I finally crack this. Thanks for the help from J.G. and Elliptic Curve. With substitution $t = cx^{-a}$, we can have \begin{align} I &= \frac{c^\frac{1}{a}}{a}\int^{\infty}_{0} \left(1 - \left(\frac{1}{t+1}\right)^n\right) t^{-\frac{1}{a}-1} dt\\ &= \frac{c^\frac{1}{a}}{a}\int^{\infty}_{0} \left(1 - \left(\frac{1}{t+1}\right)^n\right) \left(-at^{-\frac{1}{a}}\right)^{'} dt\\ &\overset{(a)}= \frac{c^\frac{1}{a}}{a} (-at^{-\frac{1}{a}})\frac{(1+t)^n-1}{(1+t)^n}\Bigg\vert_{0}^{\infty} - \frac{c^\frac{1}{a}}{a}\int^\infty_0 n(1+t)^{-n-1}(-at^{-\frac{1}{a}})dt\\ \end{align} (a) is given by integral by parts.

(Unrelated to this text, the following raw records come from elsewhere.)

Relaxed structures: LaYOs4

One point defect at a time was put into LaYOs4: La vacancy; Y vacancy. The perfect cell has 48 atoms. Its lattice was held, and the atoms relaxed.

A neutral La vacancy in LaYOs4 (F-43m), 48-atom cell, relaxed in r2SCAN:
{"group": "F-43m", "cell": {"a": 15.286}, "sites": [["La", "4d", 0.25, 0.25, 0.75], ["La", "24f", 0, 0, 0.2499], ["Os", "16e", 0.0617, 0.0617, 0.4384], ["Os", "16e", 0.0621, 0.0621, 0.9379], ["Os", "48h", 0.0635, 0.1883, 0.8117], ["Os", "48h", 0.0677, 0.1898, 0.3102], ["Y", "16e", 0.1247, 0.1247, 0.6247], ["Y", "16e", 0.1315, 0.1315, 0.1315]]}

A neutral La vacancy in LaYOs4 (F-43m), 48-atom cell, relaxed in PBEsol:
{"group": "F-43m", "cell": {"a": 15.177}, "sites": [["La", "4c", 0.25, 0.25, 0.25], ["La", "24f", 0, 0, 0.25], ["Os", "16e", 0.0618, 0.0618, 0.5618], ["Os", "16e", 0.0621, 0.0621, 0.0621], ["Os", "48h", 0.0633, 0.1882, 0.1882], ["Os", "48h", 0.0673, 0.1896, 0.6896], ["Y", "16e", 0.1248, 0.1248, 0.3752], ["Y", "16e", 0.1311, 0.1311, 0.8689]]}

A neutral Y vacancy in LaYOs4 (F-43m), 48-atom cell, relaxed in r2SCAN:
{"group": "F-43m", "cell": {"a": 15.286}, "sites": [["La", "16e", 0.1259, 0.1259, 0.3741], ["La", "16e", 0.1394, 0.1394, 0.8606], ["Os", "16e", 0.0625, 0.0625, 0.0625], ["Os", "16e", 0.0628, 0.0628, 0.5628], ["Os", "48h", 0.0553, 0.1835, 0.6835], ["Os", "48h", 0.0608, 0.1865, 0.1865], ["Y", "4c", 0.25, 0.25, 0.25], ["Y", "24f", 0, 0, 0.2464]]}

A neutral Y vacancy in LaYOs4 (F-43m), 48-atom cell, relaxed in PBEsol:
{"group": "F-43m", "cell": {"a": 15.177}, "sites": [["La", "16e", 0.1254, 0.1254, 0.6254], ["La", "16e", 0.1354, 0.1354, 0.1354], ["Os", "16e", 0.0623, 0.0623, 0.9377], ["Os", "16e", 0.0624, 0.0624, 0.4376], ["Os", "48h", 0.0586, 0.1849, 0.3151], ["Os", "48h", 0.0618, 0.187, 0.813], ["Y", "4d", 0.25, 0.25, 0.75], ["Y", "24f", 0, 0, 0.2477]]}
Relaxed surfaces of LiZnAlBeS4 (Pc)

Miller indices refer to the conventional cell with roughly a = 6.0 Å, b = 6.3 Å, c = 9.7 Å, beta = 128.3°. A slab's termination, or an adsorbate's site, needn't be the most stable one. Unless it was free, the lattice is the bulk crystal's, which may come from another functional.

A (010) slab (4 Al, 4 Be, 4 Li, 16 S and 4 Zn atoms), relaxed in r2SCAN:
32
Lattice="6.0765 0 0 0.0086 7.508 0 0 0 24.9883" pbc="T T F"
S 3.552 7.46 6.942
Li 5.885 0.012 7.18
S 3.955 3.786 7.262
Be 5.884 3.778 7.805
Zn 3.091 1.806 8.204
S 0.766 5.516 8.152
Al 3.076 5.68 8.164
S 0.691 2.015 8.269
Al 6.061 1.85 10.427
Zn 6.05 5.622 10.385
S 3.722 5.754 10.354
S 3.807 1.711 10.45
S 0.911 0.014 11.328
Li 3.045 3.737 11.445
Be 3.054 7.482 11.36
S 0.64 3.694 11.575
S 3.682 7.448 13.413
Li 0.011 7.491 13.544
Be 0.012 3.728 13.628
S 3.954 3.768 13.66
S 0.773 5.465 14.538
Zn 3.008 1.868 14.603
S 0.68 2 14.635
Al 3.027 5.604 14.562
S 3.733 5.769 16.719
S 3.8 1.762 16.836
Al 0.034 1.926 16.824
Zn 0.057 5.56 16.785
Be 2.841 0.024 17.183
S 0.913 0.032 17.726
Li 2.851 3.766 17.808
S 0.51 3.706 18.047

A (011) slab (6 Al, 6 Be, 6 Li, 24 S and 6 Zn atoms), relaxed in r2SCAN with the first 16 atoms held:
48
Lattice="6.0765 0 0 0.0086 9.8491 0 0 0 27.9216" pbc="T T F"
S 0.655 1.32 11.889
Zn 2.99 1.195 11.996
S 3.647 8.802 12.295
Li 6.056 8.912 12.354
Li 3.014 4.721 13.219
S 0.604 4.762 13.337
Al 6.034 2.605 13.612
S 3.774 2.516 13.753
S 0.74 8.027 14.444
Al 3 8.181 14.379
Be 6.039 6.113 14.867
S 3.912 6.182 14.888
S 0.87 1.779 15.501
Be 2.997 1.788 15.573
S 3.698 9.672 15.926
Zn 6.032 9.547 16.032
S 0.652 7.12 6.951
S 3.587 4.57 7.435
Li 5.937 4.948 7.536
Zn 2.725 6.635 7.603
Li 2.905 0.561 8.414
S 0.555 0.655 8.43
Al 0.021 8.364 8.68
S 3.796 8.232 8.893
Al 3.008 4.03 9.494
S 0.732 3.879 9.575
Be 6.043 1.925 9.924
S 3.903 2.027 10.05
S 0.874 7.51 10.66
Be 2.991 7.489 10.685
Zn 6.014 5.439 11.064
S 3.684 5.53 11.099
Zn 2.983 5.331 16.789
S 0.643 5.476 16.828
S 3.624 3.096 17.222
Li 6.056 3.182 17.157
Li 3.026 8.96 18.119
S 0.598 8.935 18.237
Al 6.015 6.789 18.5
S 3.742 6.696 18.635
Be 5.713 0.548 19.278
Al 3.023 2.387 19.281
S 0.724 2.278 19.424
S 3.853 0.446 19.914
Be 2.789 5.587 20.008
Zn 5.785 4.068 20.339
S 0.842 6.02 20.448
S 3.597 3.949 20.865

Relaxed crystal structures

Ag2IF (Cmce), relaxed in r2SCAN+rVV10:
{"group": "Cmce", "cell": {"a": 6.251, "b": 11.867, "c": 8.95}, "sites": [["Ag", "8e", 0.25, 0.1848, 0.25], ["Ag", "8f", 0, 0.1355, 0.6002], ["I", "8f", 0, 0.1472, 0.9321], ["F", "8f", 0, 0.0577, 0.3512]]}

BaAgSF (P4/nmm), relaxed in r2SCAN+rVV10:
{"group": "P4/nmm", "origin": 2, "cell": {"a": 4.221, "c": 9.283}, "sites": [["F", "2a", 0.75, 0.25, 0], ["Ag", "2b", 0.75, 0.25, 0.5], ["Ba", "2c", 0.25, 0.25, 0.1669], ["S", "2c", 0.25, 0.25, 0.6772]]}

SrAgSeF (P4/nmm), relaxed in r2SCAN+rVV10:
{"group": "P4/nmm", "origin": 2, "cell": {"a": 4.138, "c": 9.236}, "sites": [["F", "2a", 0.75, 0.25, 0], ["Ag", "2b", 0.75, 0.25, 0.5], ["Sr", "2c", 0.25, 0.25, 0.1485], ["Se", "2c", 0.25, 0.25, 0.6987]]}

Sr2Ag2SeSF2 (P4mm), relaxed in r2SCAN+rVV10:
{"group": "P4mm", "cell": {"a": 4.093, "c": 9.139}, "sites": [["F", "2c", 0.5, 0, 0], ["Ag", "2c", 0.5, 0, 0.4878], ["Sr", "1a", 0, 0, 0.1529], ["Sr", "1b", 0.5, 0.5, 0.849], ["S", "1b", 0.5, 0.5, 0.2984], ["Se", "1a", 0, 0, 0.6912]]}

LaAgOS (P4/nmm), relaxed in r2SCAN+rVV10:
{"group": "P4/nmm", "origin": 2, "cell": {"a": 4.053, "c": 9.011}, "sites": [["O", "2a", 0.75, 0.25, 0], ["Ag", "2b", 0.75, 0.25, 0.5], ["La", "2c", 0.25, 0.25, 0.1368], ["S", "2c", 0.25, 0.25, 0.6927]]}

Sr2Ag2SeSF2 (P4/nmm), relaxed in r2SCAN+rVV10:
{"group": "P4/nmm", "origin": 2, "cell": {"a": 4.093, "c": 18.277}, "sites": [["Ag", "2a", 0.75, 0.25, 0], ["Ag", "2b", 0.75, 0.25, 0.5], ["F", "4f", 0.75, 0.25, 0.244], ["S", "2c", 0.25, 0.25, 0.0948], ["Sr", "2c", 0.25, 0.25, 0.8319], ["Sr", "2c", 0.25, 0.25, 0.3201], ["Se", "2c", 0.25, 0.25, 0.6017]]}

Sr2Ag2SeSF2 (R3m), relaxed in r2SCAN+rVV10:
{"group": "R3m", "cell": {"a": 4.233, "c": 31.718}, "sites": [["Sr", "3a", 0, 0, 0.3813], ["Sr", "3a", 0, 0, 0.6111], ["F", "3a", 0, 0, 0.6882], ["F", "3a", 0, 0, 0.3039], ["S", "3a", 0, 0, 0.1008], ["Se", "3a", 0, 0, 0.8871], ["Ag", "3a", 0, 0, 0.7995], ["Ag", "3a", 0, 0, 0.1843]]}

Sr2Ag2SeSF2 (Pmma), relaxed in r2SCAN+rVV10:
{"group": "Pmma", "cell": {"a": 5.789, "b": 5.797, "c": 9.129}, "sites": [["F", "4g", 0, 0.2495, 0], ["Ag", "4h", 0, 0.2449, 0.5], ["Sr", "2e", 0.25, 0, 0.1518], ["Sr", "2f", 0.25, 0.5, 0.8477], ["S", "2e", 0.25, 0, 0.6952], ["Se", "2f", 0.25, 0.5, 0.3022]]}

Next, we have $$ \lim_{t \to 0} \frac{(1+t)^n-1}{t^{1/a}(1+t)^n} = \lim_{t \to 0} \frac{n(1+t)^{n-1}}{\frac{1}{a}t^{1/a-1}(1+t)^n + n(1+t)^{n-1}t^{1/a}} = 0 $$ The equivalence is based on L'Hôpital's rule and the fact that $a>1$ respectively. And it is easy to see $$ \lim_{t \to \infty} \frac{(1+t)^n-1}{t^{1/a}(1+t)^n} = 0 $$ Then we can have $$ I = \frac{c^\frac{1}{a}}{a}\int^\infty_0 n(1+t)^{-n-1}(at^{-\frac{1}{a}})dt $$ According to the formula of Beta function $$ B(x,y) = \int^{\infty}_{0} \frac{t^{x-1}}{(1+t)^{x+y}}dt $$ We have $x= 1-\frac{1}{a}$ and $y = n-1+\frac{1}{a}$. Thus \begin{align} I &= nc^{\frac{1}{a}}B(1-\frac{1}{a},n + \frac{1}{a})\\ &\overset{(b)}= nc^{\frac{1}{a}}\frac{\Gamma(1-\frac{1}{a})\Gamma(n +\frac{1}{a})}{\Gamma(n+1)}\\ &\overset{(c)}=c^{\frac{1}{a}}\frac{\Gamma(1-\frac{1}{a})\Gamma(n +\frac{1}{a})}{\Gamma(n)} \end{align} where (b) is given by $B(x,y) = \frac{\Gamma(x)\Gamma(y)}{\Gamma(x+y)}$ and (c) is given by $\Gamma(n)n = \Gamma(n+1)$.